Drift Rate and Representational Overlap
While in the previous analysis the task difficulty was expressed by the relation of the two numbers, one can also incorporate the Weber ratio. The overlap of the representations of the two numbers can be calculated, that depends on the two values and the Weber ratio. The ANS model has another prediction that can be tested here: according to the model, the representational overlap predicts the drift rates in a comparison task. In contrast with the previous task difficulty vs. drift rate analysis, this relation of the drift rates and representational overlap is independent of the notation, because the different Weber ratios of the two notations are already incorporated in the overlap values.
To test whether drift rates depend purely on the representational overlap we calculated the representational overlap for all number pairs in our stimulus space for the two Weber ratios specified earlier. To calculate the overlap of two numbers, two Gaussian distributions were created on a linear scale, with the mean of the two numbers to be compared, and standard deviation was the product of the numbers and the Weber ratio (Halberda and Odic, 2014). Representational overlap values can be seen in Figure 10.

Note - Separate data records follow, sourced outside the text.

monoclinic In5PN2Sb2 in C2/m, No. 12; DFT (PBEsol); crystal density: 7.276 g/cm^3; ⟨d_NN⟩: 2.512 Å; unit cell dimension a: 13.99 Å; lattice constant b: 3.390 Å; unit cell dimension c: 10.31 Å; ∠(a, c) of the conventional cell: 125.1 degrees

Computed values

monoclinic ordered Ta0.5Nb0.5AsSb0.75P0.25 [Cm, no. 8] by DFT-PBEsol => enthalpy of mixing ΔH_mix from the Cm end members TaNbAs2P2 and TaNbAs2Sb2 27.67 meV atom⁻¹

Simulation summary

We ran AM05 on a (100)-oriented Pt2NiZn surface in I4/mmm, No. 139 (9.7 Å film) and found that its calculated band gap is 0.00 eV.

When a (10-10)-oriented La3PdSn3Ge2 surface in P-62m, No. 189 (19.8 Å film) is calculated with BEEF-vdW, the work function is 2.89 eV.

When Rb2TlP in Amm2, No. 38 is calculated with HSE, the calculated band gap is 0.75 eV.

When the neutral N interstitial (N_i) in TaW2 in I4/mmm, No. 139 (27-atom cell) is calculated with optB88-vdW, the density of states within about 0.4 eV of the Fermi level is 0.387 states/eV per atom.

When an In substitutional on Mo (InMo) in TaWMo2Se8 in Imm2, No. 44 (1 in 4) is calculated with LDA, the density of states within about 0.4 eV of the Fermi level is 0.565 states/eV per atom.

When a (110)-oriented Ti5RuFe4 surface in P4/mmm, No. 123 (4.2 Å film) is calculated with HSE, the density of states within about 0.2 eV of the Fermi level is 0.597 states/eV per atom.

We ran r²SCAN on the (111) surface of Pd2P in Fm-3m (19.6 Å film) and found that its mean distance to the nearest neighbour is 2.437 Å, its distance between the film's outermost nuclei is 17.58 Å and its shortest distance between two atoms is 2.394 Å.

We ran optPBE-vdW on Cs2UO4 in I4/mmm, No. 139 (remark: doubtful: it includes the strain energy of another functional's geometry) and found that its energy of formation is -2.88 eV/atom. As measured, Cs2UO4 (I4/mmm) has a formation enthalpy of -1928 kJ/mol (single crystal, 298.15 K, weighted average of three determinations, solution calorimetry).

Figure 10. Representational overlap in our stimulus space predicted by the ANS model for Weber ratios 0.19 and 0.9.
Left side of Figure 11 shows the drift rates as a function of representational overlap in the two notations. In the data for small overlaps the signs of the two notations largely overlap, and to show the potentially hidden dot data, dot data are shifted to the right by 0.01. Also, because the data are hard to explore for small overlap values, the same plot is displayed on a log overlap scale on the right of Figure 11. The dot data are not shifted on the latter plot.
Figure 11. Drift rates as a function of representational overlap in the ANS model in the two notations. Overlap is displayed on linear (left) and logarithmic (right) scale. On the left plot, dot data are shifted by 0.01 to the right not to be covered by the Indo-Arabic data.

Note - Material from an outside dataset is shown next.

DFT results

In the lab, undoped RuAl2 (Fddd) shows a band gap of 0.3 eV (polycrystal, 95% dense, Arrhenius fit of resistivity above 500 K). With HSE, we obtain for a sodium substitutional on aluminum in TiSi2-type RuAl<sub>2</sub> (6.25% Na) a calculated largest eigenvalue gap in the neighborhood of the Fermi level of 0.314 eV and a calculated energy of the lowest unoccupied state relative to the highest occupied state of 0.000 eV.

According to the ANS model same representational overlap values should result in same drift rate values, independent of the Weber ratio. While for small overlap values the drift rates of the two notations vary in the same range in line with the ANS prediction, for large overlap values Indo-Arabic drift rates are higher than the appropriate dot drift rates, contradicting the ANS model. (This is not caused by the end effect in Indo-Arabic notation: most of the high drift rate values in the large overlap range are not involved in the end effect. Additionally, the same pattern can be seen with the 0.17 and 0.07 Weber rates which are based on the corrected base error rate.) These data, again, show that the ANS model cannot describe the appropriate representations for both notations.
We also note that while there could be uncertainties whether EZ-diffusion model works correctly, in the current analysis all predictions of the ANS model in the dot comparison task proved to be correct, validating the EZ-diffusion model at the same time. This validation confirms that this simple to use diffusion parameter recovery method can be applied appropriately in the current comparison task.
The present work investigated whether symbolic Indo-Arabic number comparison and non-symbolic dot comparison can be described by the same model, as predicted by the widely accepted ANS model, or whether the two notations show systematic differences as suggested by the increasing body of evidence and some alternative accounts of symbolic number processing. Although formerly the ANS description for different notation comparisons has been tested, and the fit was found to be satisfactory, the similarity between the ANS and the recently proposed DSS model predictions required a more rigorous and extensive test.
Our results investigating several properties of the ANS model consistently showed that while the ANS model describe several behavioral aspects of the non-symbolic dot comparison relatively well, the symbolic Indo-Arabic comparison deviated from the ANS description at several points. More specifically, (1) while the ANS model predicts the error rate pattern correctly and consistently for non-symbolic dot comparison, it predicts too high error rates in Indo-Arabic comparison for the small ratio pairs, and too low error rates for medium ratio pairs. (2) The reaction time patterns of the two notations have different shapes which cannot be fitted linearly without systematic residuals, although early description of the comparison task reaction time would suggest a stricter similarity between the two patterns. (3a) In the diffusion model framework, while the dot drift rates are more clearly proportional to the difficulty of the task as defined in the ANS model, the relation between the Indo-Arabic drift rates and the ANS derived task difficulty is noisier. (3b) While the dot drift rates tend to zero when the number pairs become indistinguishable, the Indo-Arabic drift rates remain relatively high, contradicting the supposed functioning of a noisy analog representation. (3c) Across the notations, the drift rates do not show the same values depending on the representational overlap as suggested by the ANS model, showing that the two notation comparisons cannot be described by the same mechanism. All of these results show that (a) non-symbolic dot comparison and symbolic Indo-Arabic comparison do not rely purely on the same type of mechanism, and (b) while the ANS model can describe the non-symbolic dot comparison, it cannot describe the symbolic Indo-Arabic notation.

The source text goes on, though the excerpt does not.